Keith Ball (kball@kballuw.SJF.Novell.COM)
Fri, 9 Dec 94 19:33:16 EST

What would be the impact or cost of requiring HTML v3.0 browsers to
support external entity references? When the SGML transfer work gets
complete, it will contain a method for transferring multiple components
of a document, with the entity references for system object identifiers
translated to URIs.

Is there a simplification, if necessary, to the entity management, that
would make its implementation straight forward, but still provide an
adequate level of support to be useful? Everytime I suggest to
someone a "simplification" or "minimization" to some SGML capability
I get trashed. I hope this is not the case for inclusion of external
entities.

Keith

> From Marc Salomon <marc@library.ucsf.edu>
> Proposal for <INC SRC="URI"> Element for Compound HTML Documents.
>
> 1. Problem
>
> The maintenance of a resilient tree of static HTML documents (which is
> indeed appropriate on occasion) requires the ability to make abstractions
> of a series of regularly occuring elements in a set of related documents.
> In a current reference server implementation, Rob McCool has implemented
> Server-Side Includes as an option to CGI for allowing server-side dynamic
> customization of HTML documents transmitted. Reserving exclusively the
> responsibility for dynamic document generation to computational cycles at
> the server can potentially prove problematic at high-volume sites serving
> up tens--perhaps hundreds of thousands of requests daily. If the client
> is going to parse the document in any case, why not allow the
> content-provider the choice of avoiding a parsing session on the
> server-side, if at all possible and desirable, and allowing the client to
> download and assemble the various components of and render the resultant
> document.
>
> If we could expect most HTML rendering agents to be fully compliant SGML
> applications, complete with entity managers, then the obvious solution
> would be to use the entity manager and catalog to cache-manage recurring
> shared HTML fragments.
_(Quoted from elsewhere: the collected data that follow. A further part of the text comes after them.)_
Machine-learning estimates for possibly hypothetical materials (not calculations)

When YMgVZnPt2 [#164] is calculated with ML-DFT-r2SCAN, the unscreened plasma energy (minimum over polarisation directions) is 2.56 eV.
We ran ML-DFT-r2SCAN on LaMg2Au2Sn2 [#166] and found that its unscreened plasma energy (minimum over polarisation directions) is 3.63 eV.
When LaZn2Si5 [#71] is calculated with ML-DFT-r2SCAN, the unscreened plasma energy (minimum over polarisation directions) is 3.50 eV.
When PuRhGe [P-62m] is calculated with ML-DFT-r2SCAN, the unscreened plasma energy (minimum over polarisation directions) is 1.22 eV.
We ran ML-DFT-r2SCAN on ThIrPdSn2 [#129] and found that its unscreened plasma energy (minimum over polarisation directions) is 2.64 eV.
When SmCo9Ge4 [I4/mcm] is calculated with ML-DFT-r2SCAN, the unscreened plasma energy (minimum over polarisation directions) is 2.30 eV.
When LaSrGe [#156] is calculated with ML-r2SCAN+rVV10, the unscreened plasma energy (minimum over polarisation directions) is 1.55 eV.
We ran ML-DFT-r2SCAN on BaAgAl2 [#82] and found that its unscreened plasma energy (minimum over polarisation directions) is 2.66 eV.
When Cr (chromium metal) [#194] is calculated with ML-DFT-r2SCAN, the unscreened plasma energy (minimum over polarisation directions) is 2.31 eV.
When Ni9Ga2As [#123] is calculated with ML-DFT-r2SCAN, the unscreened plasma energy (minimum over polarisation directions) is 1.99 eV.
When BaSrNiY [#160] is calculated with ML-r2SCAN+rVV10, the unscreened plasma energy (minimum over polarisation directions) is 1.92 eV.
When Ca6Ni2In [#71] is calculated with ML-DFT-r2SCAN, the unscreened plasma energy (minimum over polarisation directions) is 1.95 eV.
When LaHgGaP [#129] is calculated with ML-DFT-r2SCAN, the unscreened plasma energy (minimum over polarisation directions) is 2.21 eV.
We ran ML-DFT-r2SCAN on GaMnOs2 [#123] and found that its unscreened plasma energy (minimum over polarisation directions) is 3.46 eV.
When Ti2CP2 [Pmmm] is calculated with ML-r2SCAN+rVV10, the unscreened plasma energy (minimum over polarisation directions) is 2.21 eV.
We ran ML-r2SCAN+rVV10 on Ba4SbOW [#63] and found that its unscreened plasma energy (minimum over polarisation directions) is 1.11 eV.
When Ti5PdMg2 [#139] is calculated with ML-DFT-r2SCAN, the unscreened plasma energy (minimum over polarisation directions) is 2.12 eV.
When SrCu3In3 [#59] is calculated with ML-DFT-r2SCAN, the unscreened plasma energy (minimum over polarisation directions) is 3.86 eV.
We ran ML-DFT-r2SCAN on Au7ZnGa2 [#139] and found that its unscreened plasma energy (minimum over polarisation directions) is 7.03 eV.
We ran ML-DFT-r2SCAN on Ba2PtCuZn6 [#166] and found that its unscreened plasma energy (minimum over polarisation directions) is 2.70 eV.
We ran ML-DFT-r2SCAN on Al4SiGe7Mo6 [P21/m] and found that its unscreened plasma energy (minimum over polarisation directions) is 1.39 eV.
We ran ML-DFT-r2SCAN on Sc3Fe [#164] and found that its unscreened plasma energy (minimum over polarisation directions) is 1.53 eV.
When La3Pt7Ag2 [#166] is calculated with ML-DFT-r2SCAN, the unscreened plasma energy (minimum over polarisation directions) is 2.52 eV.
When Lu2Ru3Ge5 [#128] is calculated with ML-DFT-r2SCAN, the unscreened plasma energy (minimum over polarisation directions) is 1.18 eV.
We ran ML-DFT-r2SCAN on CaAg3Al2 [P6/mmm] and found that its unscreened plasma energy (minimum over polarisation directions) is 4.99 eV.
When Sc3Ni2Pd4 [#12] is calculated with ML-DFT-r2SCAN, the unscreened plasma energy (minimum over polarisation directions) is 3.17 eV.
When Pd6MgZn2 [#69] is calculated with ML-DFT-r2SCAN, the unscreened plasma energy (minimum over polarisation directions) is 6.05 eV.
When Ni2In5 [C2/c] is calculated with ML-DFT-r2SCAN, the unscreened plasma energy (minimum over polarisation directions) is 4.15 eV.
We ran ML-DFT-r2SCAN on SrNi2Sb4 [I4/mmm] and found that its unscreened plasma energy (minimum over polarisation directions) is 3.45 eV.
When La3Rh2Ir [C2/m] is calculated with ML-DFT-r2SCAN, the unscreened plasma energy (minimum over polarisation directions) is 3.05 eV.
We ran ML-DFT-r2SCAN on Mn4SbS8 [#194] and found that its unscreened plasma energy (minimum over polarisation directions) is 1.45 eV.
When CaMgCuGe2 [#119] is calculated with ML-DFT-r2SCAN, the unscreened plasma energy (minimum over polarisation directions) is 3.90 eV.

But since we need immediate measures yesterday to
> solve the looming problems of tomorrow in order to make large-scale
> information provision on the web managable, efficient and feasible until
> we can migrate to a fully compliant SGML or HyTime environment, I propose
> a measure to allow the content provider more freedom in managing and
> specifying the logical content of their documents. Although I am not a
> client-side developer, it seems apparent to me (confirmed by our browser
> expert) that most all the code needed to resolve these issues already
> exists in the leading source distributed browsers.